President Vanessa Beasley announced Trinity’s new strategic plan, “Ready. Set. Rise,” and their fundraising campaign, “Our Time,” in an email to Trinity students on Feb. 21. Beasley offered links to each strategic priority and its action items, which explain its purpose.
The strategic plan serves as a guideline for the university’s future direction and will take action in Fall 2028. However, students will see some changes in 2027.
Action items in the strategic plan include the creation of an office of undergraduate research and an office of community relations. There is an incentive for interdisciplinary research, with Trinity providing funding to faculty who partner across two or more departments. To connect Trinity to the local community, the university will pilot reliable transit options for the campus community by using existing or newly developed modes of local transportation.
The plan contains 16 action items divided into four strategic priorities: strengthening student-focused education, cultivating character-driven leaders, reimagining university spaces and connection and sharing a destination of choice. More information about each strategic priority and its action items can be found at trinity.edu/strategicplan.
The planning process for “Ready. Set. Rise.” began in summer 2023. In March 2024, Trinity commissioned four faculty and staff working groups from different campus departments to speak on what areas Trinity could improve on. The groups created a list and narrowed it down to five items, which they then presented to the Board of Trustees in May 2024.
Trinity then passed these ideas down to activation groups, where the members translated the ideas into clear objectives, conducted research and set Key Performance Indicators before announcing the plan to the public this February. While sixteen action items may not seem like a lot, Dennis Ugolini, professor of physics and astronomy and chair of the strengthening student education working group, indicated that there’s more behind the scenes than the list represents.
“It’s not an exhaustive list,” Ugolini said. “If the thing you care about most isn’t on there, don’t worry. That doesn’t mean it’s not happening.”
Other aspects of the strategic plan that are not as overt include improving the institutional memory across class years. Courses are often separated by upperclassmen and underclassmen, and students tend to interact with people within their age group. Ugolini said that this caused a lack of communication about the Trinity experience between class years.
“There doesn’t seem to be as much of an institutional memory among the students here as there is elsewhere,” Ugolini said.
Students can voice thoughts to strategic plan leaders on reimagining spaces and connection or sharing a destination of choice strategic priorities. Those areas focus on interactions between campus and San Antonio and could have a quicker turnaround than creating more departments. Ugolini noticed a difference in speed between this strategic plan and the last plan “Trinity Tomorrow” which ended in May 2023.

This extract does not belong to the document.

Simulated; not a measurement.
{"formula": "MgTa2O6", "space_group": "Pbcn", "property": "electronic permittivity and Born charges", "method": {"name": "HSE06 perturbation theory, with the ions held, on the structure from r²SCAN", "program": "dft", "known_error": "In our tests of HSE06 on 19 crystals without moments, the electronic permittivity was typically 2% from the measured one, and at worst 35% too low."}, "notes": ["The indices and the reflectance, at normal incidence, hold well below the gap and above the vibrations, and the polarisability is by Clausius and Mossotti's relation. A single permittivity is a mean over directions, and the single index and the reflectance follow from the mean electronic permittivity. The principal indices are listed lowest first, and the birefringence is their spread.", "Tensors have x along a and y in the plane of a and b, and a Born tensor is that of the atom at its site's listed position, with a row for each direction of the field. An element's sites are numbered in the structure's order.", "The structure's stability wasn't tested in HSE06.", "The values leave out spin–orbit coupling.", "The remaining notes are on the crystal's structure and ground state.", "In a wide-gap oxide of Ti, V, Nb, Ta, Mo or W, the gap in r²SCAN is typically 0 to 15% below the measured edge of absorption, by our tests."], "structure": {"cell": {"a": 14.19, "b": 5.713, "c": 5.038}, "sites": [["Mg", "4c", 0, 0.1606, 0.25], ["Ta", "8d", 0.1598, 0.3215, 0.7424], ["O", "8d", 0.0793, 0.1155, 0.5902], ["O", "8d", 0.0962, 0.3952, 0.0712], ["O", "8d", 0.2442, 0.3745, 0.4176]], "relaxed_in": "r²SCAN", "starting_structure": "a guess, made by putting other elements into another crystal's structure, and relaxing or resizing it with learned potentials"}, "values": {"electronic_permittivity": 3.99, "refractive_index": 2.0, "principal_refractive_indices": [1.93, 1.983, 2.074], "birefringence": 0.145, "reflectance_below_the_gap": 0.111, "electronic_polarisability_Å3_per_formula_unit": 12.2, "electronic_permittivity_tensor": [[3.72, 0, 0], [0, 3.93, 0], [0, 0, 4.3]], "born_charges_e": [{"site": "Mg", "mean": 2.65, "tensor": [[3.25, 0, 0.04], [0, 2.43, 0], [0, 0, 2.26]]}, {"site": "Ta", "mean": 5.71, "tensor": [[4.78, 0.04, 0.31], [-0.66, 5.66, 0.55], [0.21, -0.68, 6.7]]}, {"site": "O1", "mean": -2.13, "tensor": [[-2.38, -0.99, -0.67], [-1.02, -2.31, -0.65], [-0.62, -0.43, -1.71]]}, {"site": "O2", "mean": -2.41, "tensor": [[-1.72, -0.33, 0.41], [-0.23, -2.27, -0.93], [0.54, -1.03, -3.23]]}, {"site": "O3", "mean": -2.5, "tensor": [[-2.3, 0.9, 0.96], [1.24, -2.29, -0.27], [1.17, -0.05, -2.9]]}]}, "measured": ["Measured on MgTa2O6 (P42/mnm): refractive index 2.18 (along c, direct focusing in a polarizing microscope)."], "ground_state": {"method": "r²SCAN", "program": "dft", "energy_above_hull_meV_per_atom": 0, "magnetic_order": "none"}, "run_times": {"this_property": ["HSE06 single point (36 atoms, 9 k-points): 23 s on 16 vCPUs (AMD EPYC).", "HSE06 DFPT permittivity and Born charges with their ground state (36 atoms, 9 k-points, further k-points of its own for the field's response): 99 s on 16 vCPUs (AMD EPYC).", "Together these used 33 vCPU-minutes."]}}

“Of the three strategic plans I’ve lived through, this one’s moving the fastest,” Ugolini said. “There seems to be an urgency to this one that was not the case the last two times.”
The action items will undergo a piloting phase to test their effectiveness before they are fully integrated into university life. Kristina Campos-Davis, chief of staff and board liaison in the president’s office, said that the piloting phase of these action items will determine what the best allocation of resources will be.

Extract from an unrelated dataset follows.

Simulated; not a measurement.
{"formula": "ZnSnAs2", "space_group": "I-42d", "property": "the elastic constants, and the bulk, shear and Young's moduli", "method": {"name": "small strains, starting from the crystal as relaxed in PBEsol", "program": "our DFT code", "run_in": "PBEsol", "as_run": ["Our DFT code strained the relaxed crystal, in PBEsol."], "in_general": "The cell is strained slightly along each independent direction, its atoms are relaxed, and the elastic constants are read from the stresses, in the ground state's own method and magnetic order. The moduli are Hill's means for a dense polycrystal at 0 K. They say how a perfect crystal gives at first, and nothing of when it yields or breaks. Our DFT code, VASP or ABINIT gives the forces and stresses, and our own scripts fit the constants to them. Outside our DFT code they also relax the atoms, and they correct VASP's stress for its cutoff."}, "notes": ["Our DFT code strained the relaxed crystal, in PBEsol."], "values": {"bulk_modulus_in_GPa": 61, "shear_modulus_in_GPa": 32, "Young's_modulus_in_GPa": 83}, "structure": {"cell": {"a": 5.842, "c": 11.727}, "sites": [["Zn", "4a", 0, 0, 0], ["Sn", "4b", 0, 0, 0.5], ["As", "8d", 0.2243, 0.25, 0.125]], "relaxed_in": "PBEsol", "starting_structure": "a measured one from the Crystallography Open Database"}, "notes_on_the_results": {"notes": ["Elastic constants in GPa (atoms relaxed under strains of about 2%, x along a and y in the plane of a and b): C₁₁ = 88.8, C₁₂ = 47.0, C₁₃ = 46.6, C₃₃ = 90.9, C₄₄ = 42.9, C₆₆ = 43.0.", "A polycrystal, by Hill's mean: bulk modulus 61.0 GPa, shear modulus 32.4 GPa, Young's modulus 82.7 GPa, Poisson's ratio 0.27."]}, "run_times": {"this_calculation": ["Our DFT code, PBEsol relaxation in a fixed cell for the elastic constants, 4 runs (8 atoms, 12×12×12 k-mesh): from 1.9 min to 3.0 min (both of those: 6 steps) on 16 vCPUs, summing to 9.7 min."]}}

“We want to be really careful about making sure that we pilot some of these things before we actually put all of our eggs in that one basket,” Campos-Davis said. “The administration can say here’s what the transportation plan should look like, but if students or faculty and staff don’t have buy-in, or if they look at this and they say, ‘that’s not going to work for me,’ we need to know that.”

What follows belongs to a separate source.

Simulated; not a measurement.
{"formula": "Co2(OH)3Br", "space_group": "C2/m", "property": "band gap and magnetic moments under pressure", "method": {"name": "r²SCAN+U (U = 2.3 eV on Co), from cells of slightly less and more volume with the shape and atoms relaxed, at 0 K", "program": "dft", "known_error": "In our tests of r²SCAN on nine mostly stiff crystals without moments, the gap's dE/d ln V was on average 1.0 eV from the measured one and its dE/dP 7 meV per GPa, though a soft crystal's error per GPa can be many times that, and those tests say nothing of a magnet's slopes."}, "notes": ["The remaining notes are on the crystal's structure and ground state.", "In our tests on oxides, the gap in r²SCAN with a U missed measured ones by 0.5 eV on average, and was about as often too wide as too narrow.", "r²SCAN+U can choose the wrong magnetic order, or give one to a crystal that really has none.", "With a U, an order of the d orbitals can distort a crystal far more than it really does."], "caution": "The crystal's structure or ground state is in some doubt; see the notes after the results.", "values": {"gap_slope_with_pressure_meV_per_GPa": -21.9, "gap_slope_with_log_volume_eV": 1.35, "least_direct_gap_slope_with_log_volume_eV": 1.28, "log_moment_slope_with_log_volume": 0.03, "hydrostatic_bulk_modulus_GPa": 61.5}, "structure": {"cell": {"a": 10.522, "b": 7.024, "c": 6.313, "beta": 117.56}, "sites": [["Co", "2a", 0, 0, 0], ["Co", "2c", 0, 0, 0.5], ["Co", "4e", 0.25, 0.25, 0], ["O", "4i", 0.2303, 0, 0.1526], ["O", "8j", 0.037, 0.1907, 0.7726], ["H", "4i", 0.2727, 0, 0.3249], ["H", "8j", 0.0279, 0.2978, 0.2709], ["Br", "4i", 0.2898, 0, 0.7078]], "relaxed_in": "r²SCAN+U (U = 2.3 eV on Co)", "starting_structure": "a calculated one from the Materials Cloud three-dimensional crystals database, as copied in the data set Massive Atomic Diversity"}, "ground_state": {"method": "r²SCAN+U", "program": "dft", "energy_above_hull_meV_per_atom": 0, "band_gap_eV": 3.02, "magnetic_order": "ferrimagnetic", "kind_of_order_is_decided_in_this_method": false}, "notes_on_the_results": {"notes": ["With 2% less and more volume (steps of 0.02 in ln V), and the shape and atoms relaxed, in the same magnetic order, the pressure changes by +1.28 and −1.18 GPa, which is a bulk modulus of 61.5 GPa. Each 1% of volume changes a by 0.28%, b by 0.36% and c by 0.30%, and the angles too.", "The r²SCAN+U gap changes by −28 meV when squeezed and by +26 meV when stretched, so dE/d ln V is 1.35 eV and dE/dP is −21.9 meV per GPa.", "The least direct gap changes by −26 meV when squeezed and by +25 meV when stretched, so its dE/d ln V is 1.28 eV and its dE/dP is −20.8 meV per GPa.", "The integral of the spin density's size, which is 0.65 μB per atom, changes by −0.07% when squeezed and by +0.07% when stretched, so d ln m/d ln V is 0.03. The net moment doesn't change.", "The remaining notes are on the crystal's structure and ground state.", "The crystal's structure is within 0.1 Å of space group R-3m.", "The crystal's relaxation began in space group R-3m with 18 atoms in the primitive cell, and didn't keep that symmetry.", "The magnetic order is undecided, since the lowest states are too close to rank with confidence.", "The gap depends on the order: in r²SCAN+U and on the same k-points, another state, with opposed spins and no net moment, has a gap that is 0.24 eV wider."]}, "run_times": {"this_property": ["r²SCAN+U relaxation in a fixed cell, 9 runs (18 atoms, 189 k-points, spin-polarised): from 35 s to 60 s (both of those: 2 steps) on 16 vCPUs (AMD EPYC), summing to 6.8 min.", "r²SCAN+U single point with band energies, 3 runs (18 atoms, 189 k-points, spin-polarised): from 16 s (bands at 53 k-points) to 27 s (bands at 46 k-points) on 16 vCPUs (AMD EPYC), summing to 66 s.", "Together these used 2.1 vCPU-hours."]}}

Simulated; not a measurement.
{"formula": "PdAg12Au3", "space_group": "P4/mmm", "property": "optical response and colour of a metal", "method": {"name": "r²SCAN", "program": "dft", "known_error": "In our tests on 21 metals, its reflectance near 633 nm missed the measured one by 4 percentage points in the median, but by 19 to 28 in copper, TiN and AuAl₂, and in an earlier test by 38 in VN."}, "notes": ["The spectrum is that of independent particles, without local fields or spin–orbit coupling. The free electrons' damping isn't calculated, but taken as 0.1 eV. The transitions between bands are smeared by 0.1 eV, and their lifetimes, which would smooth peaks and dips, are left out.", "A reflectance is a flat surface's at normal incidence, and the colour is that of its mirror reflection in daylight. They and ε are means over polarisations. The film is free-standing and has that mean ε, and the sunlight is AM1.5G. The sphere is far smaller than the wavelength, and a value for a range is a mean over photon energy.", "r²SCAN puts the filled d bands of Ag too high, so any transitions from them begin too low, in a true metal by some tenths of an eV.", "The lowest plasmon is taken as the first energy at which ε₁ rises through zero with an ε₂ under 2, or under 5 if that zero is sharp."], "values": {"unscreened_plasma_energy_of_free_electrons_eV": 7.12, "polarisation_of_plasmon_and_onset": "none, as they are those of the mean ε", "lowest_plasmon_eV": null, "interband_onset_eV": null, "reflectance_percent": {"450 nm": 59, "550 nm": 81, "633 nm": 88, "650 nm": 89}, "permittivity_at_633_nm": {"ε1": -14, "ε2": 3.9}, "interband_ε2": {"0.5 eV": 76, "0.75 eV": 32, "1 eV": 12, "1.25 eV": 5.4, "1.5 eV": 3.2, "2 eV": 3.2, "3 eV": 4.1, "5 eV": 4.3}, "plasmonic_quality_−ε1/ε2_at_633_nm": 3.7, "colour_CIELAB": {"L*": 92, "a*": -3, "b*": 17, "C*": 18}, "sunlight_absorbed_by_an_opaque_piece_percent": 16, "daylight_through_a_10_nm_film_percent": 53, "width_of_hyperbolic_range_eV": 0.0, "absorption_of_a_small_sphere_in_water_um2_per_um3": {"400 to 700 nm": 40, "700 to 1350 nm": 0.91}, "mean_interband_ε2_from_800_to_2500_nm": 21}, "structure": {"cell": {"a": 4.095, "c": 16.343}, "sites": [["Pd", "1a", 0, 0, 0], ["Ag", "1c", 0.5, 0.5, 0], ["Ag", "1d", 0.5, 0.5, 0.5], ["Ag", "2h", 0.5, 0.5, 0.2478], ["Ag", "4i", 0, 0.5, 0.1217], ["Ag", "4i", 0, 0.5, 0.3739], ["Au", "1b", 0, 0, 0.5], ["Au", "2g", 0, 0, 0.2476]], "relaxed_in": "r²SCAN", "starting_structure": "a calculated one from the Alexandria database"}, "ground_state": {"method": "r²SCAN", "program": "dft", "energy_above_hull_meV_per_atom": 2, "magnetic_order": "none"}, "notes_on_the_results": {"notes": ["The mean ε₁ first rises through zero at 6.81 eV, but with an ε₂ of 2.6 that is too damped to count as a plasmon. With such a loss a zero counts only if its width is under a fifth of its energy, and this one's width is more than that energy. The mean ε has no plasmon up to 24 eV.", "Up to 8 eV, the mean ε₂ of the transitions between bands has a local peak of 5.2 at 3.5 eV. It is already over 1 at 0.3 eV, the lowest energy that is looked at, so no onset is given.", "Between 0.5 and 5 eV, a small sphere of it in water absorbs with its most prominent peak at 2.83 eV, where its cross-section for each volume is 84 μm² per μm³ and ε is −3.4 + 3.4i. The sphere's plasmon needs ε₁ near −3.5 and a small ε₂.", "From 6.70 eV to 6.84 eV, ε₁ is negative for one polarisation and positive for another. But to count as hyperbolic it has to be larger in size than ε₂ in both, and no such range is 0.05 eV wide. Within that stretch it comes nearest at 6.78 eV, where ε is −0.03 + 2.6i across c and 0.02 + 2.6i along c."]}, "run_times": {"this_property": ["r²SCAN single point with independent-particle optics (16 atoms, 256 k-points, 128-point k-mesh for the optics, 243 bands, k·p interpolation between the k-points): 7.0 min on 4 vCPUs (Intel Xeon)."]}}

The strategic action items are underway, with the Office of Undergraduate Research planning group continuing to collect data for undergraduate research on campus. In the next year, the project will launch an undergraduate research advisory group to determine how the office will best support students and faculty in their research. Armando Saliba, senior director of research and sponsored programs, said that the project is making progress but more work remains.
“It’s a work in progress. This is the first time Trinity’s done anything like this,” Saliba said. “It’s starting strong, run by a lot of smart people. We are lucky to be at Trinity where there’s a lot of buy-in for undergraduate research.”
The strategic plan emphasizes forging a new path and making changes to campus life physically and culturally. Cole McGuire, senior computer science major and campaign video participant, said he wants students to feel connected to the differences the strategic plan will have on campus.
“It should be more than just this thing to get an email about,” McGuire said. “If the goal is to say we’re putting money in these places, let students know that, and let that be tangible to them.”
The fundraising campaign shows potential donors what impact their donation could have on campus life and the strategic plan presents the areas donations could impact. Campos-Davis mentioned that the strategic plan has a role in students’ lives beyond college.
“It lets them know what the university’s priorities are,” Campos-Davis said. “You are putting a lot of money and a lot of your time into this education, and you want to know that when you walk across that stage and you get out into the workforce, that the diploma on your wall matters.”